In addition to Beatrice de Planissoles and that priestly sybarite Pierre Clergue, the third star of Montaillou is the shepherd Pierre Maury.
Ladurie is clearly disgusted by the predatory priest who was also an informer, and delighted by the free spirit Beatrice. But he is filled with endless admiration for the shepherd.
Pierre Maury, a wage-earner, not alienated, informed, informal, and sociable, enjoyed parties and entertainment, and even just a good meal among friends. There was nothing outstanding about his ordinary meals, but he had plenty of solid, nourishing food — meat, goat’s liver, pork, mutton, eggs, fish, cheese and milk — in people’s houses, in taverns and in the open air, with brothers, relatives, friends, comrades, enemies or bravos who had been sent to confiscate his flock and whom he had got round by making a big pie which they all devoured together.
In fact, Ladurie likes that pie story so much that he tells it twice. Here it is with a little more detail:
Twelve of the Bishop’s men, enraged at this trespass [of grazing his sheep on the Bishop’s land], came up specially from Bisbal de Falset in order to confiscate Pierre’s sheep.
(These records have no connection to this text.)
Machine-learning estimates, not calculations

crystalline InGaZnO4, with Ga and Zn ordered in rows, Ge_In-V_In complex by ML-HSE06 → binding energy of the complex formed via Ge_In(+1) + v_In(-3) → Ge_In–v_In(-2) 1.3 eV
hexagonal La2O3, Cl substituting for O next to Zn replacing a La atom by ML-HSE06 → binding energy (positive if they attract) (between neutral defects) 5.44 eV
alpha-quartz SiO2, Fe on Si's site next to P on Si's site by estimated HSE06 (remark: shallow levels aren't counted) → transition level above valence band (+1/0) 1.18 eV
bulk 2H-WSe2, Na interstitial beside a N_Se substitution by estimated HSE06 → complex binding energy for total charge 0 0.59 eV
3C-SiC, nearest-neighbour configuration of one Ti atom in place of a host C atom and Cu on the C sublattice by estimated HSE06 (remark: shallow levels aren't counted) → ε(+3/+2) measured down from the conduction band edge 2.2 eV
monoclinic HfO2 in P21/c, Li on Hf's site next to Nb on Hf's site by ML-HSE06 → complex binding energy, Li_Hf(0) + Nb_Hf(+1) → Li_Hf–Nb_Hf(+1) 0.26 eV
HfZrO4 in Pc, P occupying one O site and Ti at a site normally held by Zr side by side, an ordered alloy by ML-HSE06 → binding energy with the Fermi level at mid-gap 0.64 eV
silicon, C interstitial paired with a K interstitial by ML-predicted HSE06 → binding energy of the complex formed via C_i(-1) + K_i(+1) → C_i–K_i(0) 1.1 eV
C in Fd-3m, Mo_C substitution paired with oxygen in place of one carbon atom by ML-estimated HSE06 (remark: shallow levels aren't counted) → position of the -1/-2 level above the VBM 5.19 eV
β-Si3N4, complex of one In atom in place of a host Si atom and one Se atom in place of a host N atom at nearest-neighbour separation by ML-HSE06 → association energy for In_Si(-1) + Se_N(+1) → In_Si–Se_N(0) 0.73 eV
wurtzite ZnO, one Cl atom in place of a host O atom and an extra Li atom between lattice sites side by side by estimated HSE06 → binding energy when E_F lies at mid-gap -0.43 eV
θ-Al2O3, Hf on the Al site paired with interstitial Mn by ML-estimated HSE06 → energy released by the reaction Hf_Al(+1) + Mn_i(+2) → Hf_Al–Mn_i(+3) -1.07 eV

Pierre only extricated himself from this tight corner by cooking an enormous pie which was shared between the Bishop’s henchmen and the shepherd’s friends from Cerdague, Catalonia and Ariege.
Pierre was a Cathar, but, over and above any religious beliefs, he was loyal, as in this story about his brother Jean’s illness:
One day when Jean was ill and delirious, he threatened to have all the heretics taken prisoner: he had never been a complete believer. Guillemette Maury, who was nursing him, said in alarm, “We must kill him; otherwise, if he gets better, he will send us all to prison and the stake.”
Pierre at once replied, “If you have my brother killed, I will eat you alive with my teeth, if I can be revenged no other way.” Guillemette soon changed the subject.
Yet, Pierre wasn’t someone who did much threatening. He wasn’t someone who held a grudge or was very prone to anger. He was, writes Ladurie, “the easy-going hero par excellence, the embodiment of cheerful openness towards the world and other people. When he greets anyone, even someone he scarcely knows and whom he has good reason to mistrust, he welcomes him with a ringing shepherd’s laugh.” In summary, Ladurie writes:
Well-shod for his long journeys in a pair of good shoes of Spanish leather — the only luxury he allowed himself — detached from the goods of this world, careless of the almost inevitable certainty of being arrested at some time by the Inquisition, leading a life that was both passionate and passionately interesting, Pierre Maury was a happy shepherd.
This happy shepherd, this lusty Beatrice, this predatory priest — these and so many others in Montaillou could fit well into Chaucer’s Canterbury Tales.
Or they could make the basis for a fascinating novel.
Yet, it’s a delight to know that they aren’t make-believe. They are — with their yearnings and curiosity and fear and pride — you and me.